--- Work instruction ---
In the material below, find each line with the word "hole" and copy it.

Materials provided section start

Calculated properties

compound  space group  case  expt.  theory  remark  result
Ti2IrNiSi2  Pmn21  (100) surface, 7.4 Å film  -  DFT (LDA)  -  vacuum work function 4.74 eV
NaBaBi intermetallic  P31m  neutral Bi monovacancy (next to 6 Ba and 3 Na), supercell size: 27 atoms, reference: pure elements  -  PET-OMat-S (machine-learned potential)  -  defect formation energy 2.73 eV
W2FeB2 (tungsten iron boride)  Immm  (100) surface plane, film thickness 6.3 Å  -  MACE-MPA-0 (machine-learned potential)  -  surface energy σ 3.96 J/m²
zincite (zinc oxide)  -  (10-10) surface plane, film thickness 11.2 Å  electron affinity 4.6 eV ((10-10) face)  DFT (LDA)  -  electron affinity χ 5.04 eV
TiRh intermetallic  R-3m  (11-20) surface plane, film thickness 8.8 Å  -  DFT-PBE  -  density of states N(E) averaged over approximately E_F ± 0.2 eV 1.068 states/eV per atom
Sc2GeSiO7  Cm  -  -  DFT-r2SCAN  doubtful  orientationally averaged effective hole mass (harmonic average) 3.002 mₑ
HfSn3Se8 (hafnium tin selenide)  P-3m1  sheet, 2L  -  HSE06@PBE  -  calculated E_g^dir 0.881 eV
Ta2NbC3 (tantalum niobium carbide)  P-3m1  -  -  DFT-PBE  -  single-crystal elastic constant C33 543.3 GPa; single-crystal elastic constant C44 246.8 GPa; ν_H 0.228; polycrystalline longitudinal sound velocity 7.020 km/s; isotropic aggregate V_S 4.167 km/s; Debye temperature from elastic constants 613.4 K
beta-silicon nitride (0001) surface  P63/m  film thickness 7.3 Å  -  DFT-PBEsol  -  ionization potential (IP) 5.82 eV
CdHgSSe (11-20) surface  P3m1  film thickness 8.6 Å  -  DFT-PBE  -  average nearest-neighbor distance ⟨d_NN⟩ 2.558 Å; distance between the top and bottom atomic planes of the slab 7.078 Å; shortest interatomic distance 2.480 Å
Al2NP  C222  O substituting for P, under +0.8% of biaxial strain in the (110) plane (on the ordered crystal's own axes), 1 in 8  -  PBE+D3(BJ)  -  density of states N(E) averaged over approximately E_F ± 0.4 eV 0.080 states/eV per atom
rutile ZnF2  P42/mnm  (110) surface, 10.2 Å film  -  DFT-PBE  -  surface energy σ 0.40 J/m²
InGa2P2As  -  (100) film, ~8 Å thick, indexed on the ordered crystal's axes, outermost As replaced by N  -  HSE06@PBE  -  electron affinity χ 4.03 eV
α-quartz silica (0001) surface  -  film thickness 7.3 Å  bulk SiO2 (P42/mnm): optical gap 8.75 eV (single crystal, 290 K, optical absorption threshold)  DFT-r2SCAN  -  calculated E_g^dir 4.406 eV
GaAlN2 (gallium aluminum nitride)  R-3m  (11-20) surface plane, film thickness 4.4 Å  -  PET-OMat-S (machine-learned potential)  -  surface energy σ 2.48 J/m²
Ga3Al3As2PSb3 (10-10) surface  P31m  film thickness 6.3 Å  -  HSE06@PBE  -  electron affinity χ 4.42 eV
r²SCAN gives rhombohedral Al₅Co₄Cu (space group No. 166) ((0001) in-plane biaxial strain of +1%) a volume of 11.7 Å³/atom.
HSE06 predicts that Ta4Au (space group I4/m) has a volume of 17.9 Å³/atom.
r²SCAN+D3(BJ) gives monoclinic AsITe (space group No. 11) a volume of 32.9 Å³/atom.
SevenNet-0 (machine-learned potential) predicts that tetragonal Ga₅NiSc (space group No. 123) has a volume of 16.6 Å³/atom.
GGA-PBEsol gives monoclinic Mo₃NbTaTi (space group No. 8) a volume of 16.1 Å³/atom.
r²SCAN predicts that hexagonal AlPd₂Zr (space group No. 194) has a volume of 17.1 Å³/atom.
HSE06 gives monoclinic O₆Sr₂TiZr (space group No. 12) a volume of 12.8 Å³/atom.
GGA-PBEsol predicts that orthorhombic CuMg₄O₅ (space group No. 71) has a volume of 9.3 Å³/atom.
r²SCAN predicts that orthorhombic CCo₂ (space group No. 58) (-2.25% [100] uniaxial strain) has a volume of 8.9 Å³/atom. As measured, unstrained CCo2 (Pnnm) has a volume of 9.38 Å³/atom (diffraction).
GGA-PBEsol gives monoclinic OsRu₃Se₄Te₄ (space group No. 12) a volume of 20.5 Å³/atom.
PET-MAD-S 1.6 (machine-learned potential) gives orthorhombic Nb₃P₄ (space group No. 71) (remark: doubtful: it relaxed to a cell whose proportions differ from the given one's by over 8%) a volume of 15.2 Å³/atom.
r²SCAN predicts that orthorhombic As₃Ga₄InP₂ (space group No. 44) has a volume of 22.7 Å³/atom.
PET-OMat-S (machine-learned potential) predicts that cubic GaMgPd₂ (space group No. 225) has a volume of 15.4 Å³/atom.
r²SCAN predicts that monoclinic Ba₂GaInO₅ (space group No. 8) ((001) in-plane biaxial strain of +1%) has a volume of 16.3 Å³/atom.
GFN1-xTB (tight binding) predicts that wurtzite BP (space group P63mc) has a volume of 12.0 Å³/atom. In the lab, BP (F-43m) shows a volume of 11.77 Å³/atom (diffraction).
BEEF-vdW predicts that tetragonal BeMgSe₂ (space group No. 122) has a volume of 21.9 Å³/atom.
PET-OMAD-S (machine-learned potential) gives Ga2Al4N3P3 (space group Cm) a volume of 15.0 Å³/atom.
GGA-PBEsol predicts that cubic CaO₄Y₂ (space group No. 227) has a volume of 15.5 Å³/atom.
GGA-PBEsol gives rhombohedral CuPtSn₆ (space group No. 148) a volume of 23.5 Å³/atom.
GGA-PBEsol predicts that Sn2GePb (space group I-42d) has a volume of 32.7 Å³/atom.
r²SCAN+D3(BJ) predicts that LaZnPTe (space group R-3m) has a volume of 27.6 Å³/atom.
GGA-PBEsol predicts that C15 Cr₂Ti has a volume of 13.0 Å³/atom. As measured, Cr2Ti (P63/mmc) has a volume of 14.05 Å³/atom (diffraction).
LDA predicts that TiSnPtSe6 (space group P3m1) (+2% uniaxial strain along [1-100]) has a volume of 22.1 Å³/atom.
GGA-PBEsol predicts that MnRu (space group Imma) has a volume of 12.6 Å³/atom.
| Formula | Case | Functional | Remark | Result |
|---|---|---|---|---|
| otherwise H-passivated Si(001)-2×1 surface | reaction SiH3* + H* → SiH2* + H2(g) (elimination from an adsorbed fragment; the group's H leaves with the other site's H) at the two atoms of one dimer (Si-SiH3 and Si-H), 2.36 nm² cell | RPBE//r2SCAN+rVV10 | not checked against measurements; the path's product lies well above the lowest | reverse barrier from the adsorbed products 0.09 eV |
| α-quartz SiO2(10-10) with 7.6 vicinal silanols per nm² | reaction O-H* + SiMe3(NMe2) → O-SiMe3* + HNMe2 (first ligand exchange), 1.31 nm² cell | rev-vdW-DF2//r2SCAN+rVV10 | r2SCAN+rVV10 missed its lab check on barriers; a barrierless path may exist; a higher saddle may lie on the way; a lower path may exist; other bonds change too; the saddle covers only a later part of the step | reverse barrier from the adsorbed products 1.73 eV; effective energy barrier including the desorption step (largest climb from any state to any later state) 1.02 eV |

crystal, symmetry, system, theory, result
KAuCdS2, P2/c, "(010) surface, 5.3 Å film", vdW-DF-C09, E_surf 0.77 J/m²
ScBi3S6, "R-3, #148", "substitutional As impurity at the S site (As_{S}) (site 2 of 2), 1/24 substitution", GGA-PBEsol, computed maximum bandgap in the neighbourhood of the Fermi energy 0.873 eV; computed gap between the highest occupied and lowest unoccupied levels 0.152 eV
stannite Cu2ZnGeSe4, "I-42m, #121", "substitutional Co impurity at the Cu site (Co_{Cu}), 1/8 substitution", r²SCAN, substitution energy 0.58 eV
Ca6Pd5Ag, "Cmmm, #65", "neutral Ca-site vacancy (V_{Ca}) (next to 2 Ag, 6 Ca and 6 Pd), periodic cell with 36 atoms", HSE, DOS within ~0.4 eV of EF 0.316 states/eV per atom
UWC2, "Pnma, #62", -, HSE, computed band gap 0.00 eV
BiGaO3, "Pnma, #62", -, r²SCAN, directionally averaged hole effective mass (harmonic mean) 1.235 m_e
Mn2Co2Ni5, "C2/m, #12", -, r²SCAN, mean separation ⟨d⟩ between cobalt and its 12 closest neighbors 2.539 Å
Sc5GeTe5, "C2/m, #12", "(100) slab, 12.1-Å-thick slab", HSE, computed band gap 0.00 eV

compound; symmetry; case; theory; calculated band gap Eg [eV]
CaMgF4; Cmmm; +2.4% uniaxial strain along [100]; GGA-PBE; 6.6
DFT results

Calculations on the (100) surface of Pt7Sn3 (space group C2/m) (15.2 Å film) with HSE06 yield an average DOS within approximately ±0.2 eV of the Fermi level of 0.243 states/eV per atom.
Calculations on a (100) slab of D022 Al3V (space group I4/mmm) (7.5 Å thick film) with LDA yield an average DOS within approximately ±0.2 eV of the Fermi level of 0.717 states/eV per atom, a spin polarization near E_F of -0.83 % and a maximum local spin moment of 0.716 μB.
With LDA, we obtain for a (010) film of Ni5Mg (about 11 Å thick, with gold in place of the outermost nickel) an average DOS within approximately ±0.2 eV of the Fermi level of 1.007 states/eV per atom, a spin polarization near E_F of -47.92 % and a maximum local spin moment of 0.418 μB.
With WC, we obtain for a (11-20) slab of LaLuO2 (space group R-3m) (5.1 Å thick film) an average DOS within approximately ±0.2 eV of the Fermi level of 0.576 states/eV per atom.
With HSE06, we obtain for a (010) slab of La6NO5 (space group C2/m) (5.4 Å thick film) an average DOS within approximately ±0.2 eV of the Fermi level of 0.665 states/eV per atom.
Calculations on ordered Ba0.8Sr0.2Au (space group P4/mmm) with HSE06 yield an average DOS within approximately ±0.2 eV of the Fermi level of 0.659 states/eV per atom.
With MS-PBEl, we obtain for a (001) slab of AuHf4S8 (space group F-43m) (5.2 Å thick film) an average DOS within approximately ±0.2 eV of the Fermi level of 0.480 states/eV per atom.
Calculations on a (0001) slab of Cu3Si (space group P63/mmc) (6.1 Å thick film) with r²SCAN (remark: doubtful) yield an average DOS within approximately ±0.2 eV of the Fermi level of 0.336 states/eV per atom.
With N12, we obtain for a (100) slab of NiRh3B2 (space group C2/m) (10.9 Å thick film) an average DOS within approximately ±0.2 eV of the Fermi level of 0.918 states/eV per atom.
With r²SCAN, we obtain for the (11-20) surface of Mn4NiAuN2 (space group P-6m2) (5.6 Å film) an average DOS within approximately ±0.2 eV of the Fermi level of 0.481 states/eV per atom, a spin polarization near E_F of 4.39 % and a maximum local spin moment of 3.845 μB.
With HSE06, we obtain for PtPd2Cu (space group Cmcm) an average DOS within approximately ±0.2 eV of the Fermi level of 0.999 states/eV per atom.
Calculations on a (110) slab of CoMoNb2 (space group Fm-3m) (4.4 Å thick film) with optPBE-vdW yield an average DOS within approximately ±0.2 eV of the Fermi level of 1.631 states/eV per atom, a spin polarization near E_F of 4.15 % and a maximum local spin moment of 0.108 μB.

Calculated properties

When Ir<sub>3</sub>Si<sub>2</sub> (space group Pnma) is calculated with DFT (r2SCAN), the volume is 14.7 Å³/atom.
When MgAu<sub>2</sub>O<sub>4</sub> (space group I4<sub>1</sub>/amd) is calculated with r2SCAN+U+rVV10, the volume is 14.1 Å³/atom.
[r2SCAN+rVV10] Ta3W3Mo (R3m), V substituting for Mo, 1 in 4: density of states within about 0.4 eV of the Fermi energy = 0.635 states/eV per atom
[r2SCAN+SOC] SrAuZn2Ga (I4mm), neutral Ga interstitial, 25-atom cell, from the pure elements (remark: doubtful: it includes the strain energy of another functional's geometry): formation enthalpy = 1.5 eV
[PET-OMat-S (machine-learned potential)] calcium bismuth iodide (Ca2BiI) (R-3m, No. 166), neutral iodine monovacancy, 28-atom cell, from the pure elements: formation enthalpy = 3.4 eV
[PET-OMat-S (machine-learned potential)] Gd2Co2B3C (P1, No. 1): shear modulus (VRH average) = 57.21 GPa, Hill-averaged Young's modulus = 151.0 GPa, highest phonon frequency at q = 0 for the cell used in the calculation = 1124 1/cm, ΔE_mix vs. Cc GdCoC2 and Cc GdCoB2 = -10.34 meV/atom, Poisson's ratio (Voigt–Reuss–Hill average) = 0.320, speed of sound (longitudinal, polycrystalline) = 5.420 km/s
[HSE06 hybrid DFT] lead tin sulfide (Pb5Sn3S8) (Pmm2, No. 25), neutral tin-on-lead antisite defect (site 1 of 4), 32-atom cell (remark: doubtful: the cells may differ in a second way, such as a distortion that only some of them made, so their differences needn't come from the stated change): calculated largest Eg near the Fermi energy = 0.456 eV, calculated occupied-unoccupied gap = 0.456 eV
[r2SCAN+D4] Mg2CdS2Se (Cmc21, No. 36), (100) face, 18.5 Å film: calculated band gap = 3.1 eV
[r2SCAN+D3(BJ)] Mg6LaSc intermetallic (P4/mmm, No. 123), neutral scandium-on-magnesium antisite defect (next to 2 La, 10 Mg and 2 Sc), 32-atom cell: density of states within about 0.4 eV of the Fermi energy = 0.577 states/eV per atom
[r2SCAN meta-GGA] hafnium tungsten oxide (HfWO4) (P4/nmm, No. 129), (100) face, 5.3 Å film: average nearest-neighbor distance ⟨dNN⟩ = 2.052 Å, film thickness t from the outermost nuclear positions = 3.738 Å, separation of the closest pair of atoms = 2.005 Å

Materials provided section end

--- Completed exercise ---
Sc2GeSiO7  Cm  -  -  DFT-r2SCAN  doubtful  orientationally averaged effective hole mass (harmonic average) 3.002 mₑ
BiGaO3, "Pnma, #62", -, r²SCAN, directionally averaged hole effective mass (harmonic mean) 1.235 m_e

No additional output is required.